House Speaker Nancy Pelosi has ordered four portraits of former speakers who served in the Confederacy to be removed from the U.S. Capitol.
Pelosi called for the “immediate removal of the portraits” of Robert Hunter of Virginia (1839-1841), Howell Cobb of Georgia (1849-1851), James Orr of South Carolina (1857-1859), and Charles Crisp of Georgia (1891-1895).
The four were all members of Pelosi's Democratic Party.
“The portraits of these men are symbols that set back our nation’s work to confront and combat bigotry,” Pelosi said.
“We didn’t know about this until we were taking inventory of the statues and the curator told us that there were four paintings of speakers in the Capitol of the United States, four speakers who served in the Confederacy. So tomorrow, Juneteenth, the clerk will oversee removal of those Confederate speakers,” Pelosi said on Thursday.

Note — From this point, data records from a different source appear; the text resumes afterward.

DFT results

Q: What does DD-r²SCANH with spin-orbit coupling give for In2(N2H6)F8·2H2O (space group P-1)?
A: The smallest vertical gap relative to the band gap Eg, both from DD-r2SCANH is 0.06 eV.

Q: What does DD-r²SCANH with spin-orbit coupling give for ordered CdSe0.2S0.8 (space group I-4m2)?
A: The smallest vertical gap relative to the band gap Eg, both from DD-r2SCANH is 0.00 eV.

Q: What does DD-r²SCANH with spin-orbit coupling give for Pb5Zr2Ti3O15 (space group Pmm2)?
A: The smallest vertical gap relative to the band gap Eg, both from DD-r2SCANH is 0.17 eV.

Q: What does DD-r²SCANH with spin-orbit coupling give for AgZn2GaS4 (space group I-42m)?
A: The smallest vertical gap relative to the band gap Eg, both from DD-r2SCANH is 0.00 eV.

Q: What does DFT-r2SCAN give for BaCu3NbO5 in P2221, #17?
A: The magnetic moment is 0.00 μB/atom.

Task: estimate the DFT-r2SCAN result for CrB-type YGe.
Answer: magnetic moment 0.00 μB/atom

Q: What does DFT-r2SCAN give for Ca3TiO5 in P1?
A: The magnetic moment is 0.00 μB/atom.

Task: estimate the DFT-PBEsol result for Au2MnIn in Fm-3m (remark: the magnetic order is undecided).
Answer: magnetic moment 0.98 μB/atom

Q: What does DFT-r2SCAN give for TiNi6Ge in P4/mmm, #123?
A: The magnetic moment is 0.00 μB/atom.

Task: estimate the r²SCAN+rVV10 result for KTl8ScTe6 in I4/m, #87.
Answer: magnetic moment 0.00 μB/atom

Q: What does DFT-r2SCAN give for BaBi2SnS6 in C2/c, #15?
A: The magnetic moment is 0.00 μB/atom.

Q: What does DFT-HSE06 give for aluminum fluoride oxide in Pnma, #62?
A: The magnetic moment is 0.00 μB/atom.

Computed values

HfSn3O8 [Immm, no. 71] | rSCAN | theoretical energy band gap: 2.48 eV
Mg2CdZn3O6 [P3m1, no. 156] | HSE06@PBE | theoretical largest spacing between adjacent energy levels near the Fermi level: 1.952 eV | theoretical ε(lowest unoccupied) − ε(highest occupied): 1.952 eV
Co2NiSi6 [P-3m1, no. 164], (11-20) slab, thickness t = 5.7 Å | PBEsol | WF: 4.91 eV
TiOHCl [Pmm2, no. 25] | r2SCAN | electronic DOS in a window of about ±0.4 eV centered on the Fermi energy: 0.199 states/eV per atom | spin polarization near EF: 56.33 % | maximum spin magnetic moment on a single atom: 1.537 Bohr magnetons
Al4Se3S [P3m1, no. 156], Cl_S center, 1 in every 4 substituted | HSE03 | theoretical largest spacing between adjacent energy levels near the Fermi level: 0.711 eV | theoretical ε(lowest unoccupied) − ε(highest occupied): 0.000 eV
HfSiC2 [P3m1, no. 156], (11-20) slab, thickness t = 8.3 Å | r2SCAN | theoretical minimum direct band gap: 1.383 eV
Sb2SeTe2 [Pm, no. 6], 2D sheet, 1L | LDA (remark: doubtful) | electron affinity: 4.71 eV
HfZrO4 [P2_1/m, no. 11], (010) slab, thickness t = 3.6 Å | HSE06@PBE | ionisation energy: 7.39 eV
ZrSiC2 [P6_3mc, no. 186], V_C× center (3-fold site), 32 atoms/cell | PBEsol (remark: doubtful: the moment doesn't fit the electron count, so bands are partly filled on this k-mesh) | theoretical ε(lowest unoccupied) − ε(highest occupied): 0.000 eV
ScVSi2S2 [P4mm] | SevenNet-0 (machine-learned potential) (remark: doubtful: it relaxed to a cell whose proportions differ from the given one's by over 8%) | atomic volume: 16.4 A^3/atom
PbSb2O6 [P-31m] | PBEsol (remark: doubtful: it includes the strain energy of another functional's geometry) | formation energy per atom: -1.41 eV atom⁻¹
InGa2P3 [P3m1], (11-20) surface, 5.9 Å film | PBEsol+D3 | electron affinity: 4.93 eV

formula	symmetry	case	theory	remark	net spin moment of the cell [μB]	largest spin moment on one atom [μB]
SiGe	P-3m1, no. 164	neutral V_Ge defect (next to 1 Ge and 3 Si), biaxial ε∥ = -1.2% on (0001), 32 atoms/cell	optB88-vdW	doubtful	0.148	0.009
spinel CdCr2Se4	Fd-3m	neutral Cd-on-Cr antisite, 28-atom cell	DFT (LDA)	-	20	3.274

We ran DFT-r2SCAN on the (100) surface of Cu3 Sb4 Y3 (space group I-43d) (a half-occupied layer of Y2Cu2 termination above 2 Sb, from the bulk band edges) and found that its electron affinity (EA) is 3.58 eV. When the (11-1) surface of Ag2 Cu1 F7 Fe1 (space group C2/c) (2 F termination above F, from the bulk band edges) is calculated with DFT-HSE06, the electron affinity (EA) is 4.58 eV.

According to r²SCAN, Mg3VRhO6 in R-3c has a net magnetic moment of 0.18 μB per atom. At the GGA-PBE level, CoAl in Pmm2 (-0.75% uniaxial strain along [001]) shows a net magnetic moment of 0.40 μB per atom.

First-principles data

With r2SCAN+SOC, we obtain for Ti4GaGe7 (space group C2) a DOS within ~0.4 eV of EF of 0.273 states/eV per atom. With PET-MAD-S 1.6 (machine-learned potential), we obtain for Ba3SrPd2Ag6Ga8 (space group #42) an isotropic aggregate VS of 1.713 km/s and a Debye temperature ΘD from the average sound velocity of 202.8 K. Calculations on a MgCo4Ga3(11-20) slab (space group #166) (t_film = 10.1 Å) with HISS yield an E_vac − EF of 4.4 eV. With r2SCAN meta-GGA, we obtain for the neutral La vacancy in La2Au3ZnGa4 (space group #115) (30-site supercell) a DOS within ~0.4 eV of EF of 0.449 states/eV per atom. Calculations on BaPd2Ge (space group R-3m) with MS1 yield a calculated Eg of 0.0 eV. Calculations on Sb replacing Zn (next to 2 S and 2 Se) in Cd2Zn3S2Se3 (space group #44) (sublattice concentration 1/9) with r2SCAN+D4 yield a net spin magnetic moment per cell of 0.960 μB and a largest single-site spin moment (m_max) of 0.292 μB. Calculations on Sb replacing Bi in LuBiO3 (space group #161) (doped with 25% antimony) with SCAN0 yield a calculated widest DOS gap near the Fermi level EF of 5.266 eV and a calculated occupied-unoccupied gap of 5.266 eV. With r2SCAN+D3(BJ)-ATM, we obtain for Na replacing Ca in CaCuPtGe2 (space group #119) (sublattice concentration 1/5) a substitution energy of 1.7 eV.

Pelosi added that there is “no room in hallowed halls of democracy, this temple of democracy, to memorialize people who embody violent bigotry and grotesque racism of the Confederacy.”
Meanwhile, analysts say Pelosi has failed to lead by example by condemning the actions of her late father, Thomas D’Alesandro Jr., who as mayor of Baltimore in 1948 oversaw the dedication of a Confederate statue — the Stonewall Jackson and Robert E. Lee Monument — in the city's Wyman Park.
As Breitbart News detailed:
At the time, the speaker’s father said people could look to Jackson’s and Lee’s lives as inspiration and urged Americans to “emulate Jackson’s example and stand like a stone wall against aggression in any form that would seek to destroy the liberty of the world.”Pelosi has also requested the removal of Confederate statues at the Capitol, describing them as “monuments to men who advocated cruelty and barbarism to achieve such a plainly racist end.”
“World Wars I and II found the North and South fighting for a common cause, and the generalship and military science displayed by these two great men in the War between the States lived on and were applied in the military plans of our nation in Europe and the Pacific areas,” D’Alesandro said at the dedication ceremony, as detailed by the Baltimore Sun.
He continued: “Today with our nation beset by subversive groups and propaganda which seeks to destroy our national unity, we can look for inspiration to the lives of Lee and Jackson to remind us to be resolute and determined in preserving our sacred institutions … remain steadfast in our determination to preserve freedom, not only for ourselves, but for other liberty-loving nations who are striving to preserve their national unity as free nations.”
“While I believe it is imperative that we never forget our history lest we repeat it, I also believe that there is no room for celebrating the violent bigotry of the men of the Confederacy in the hallowed halls of the United States Capitol or places of honor across the country,” the speaker said in a letter to the Joint Committee on the Library.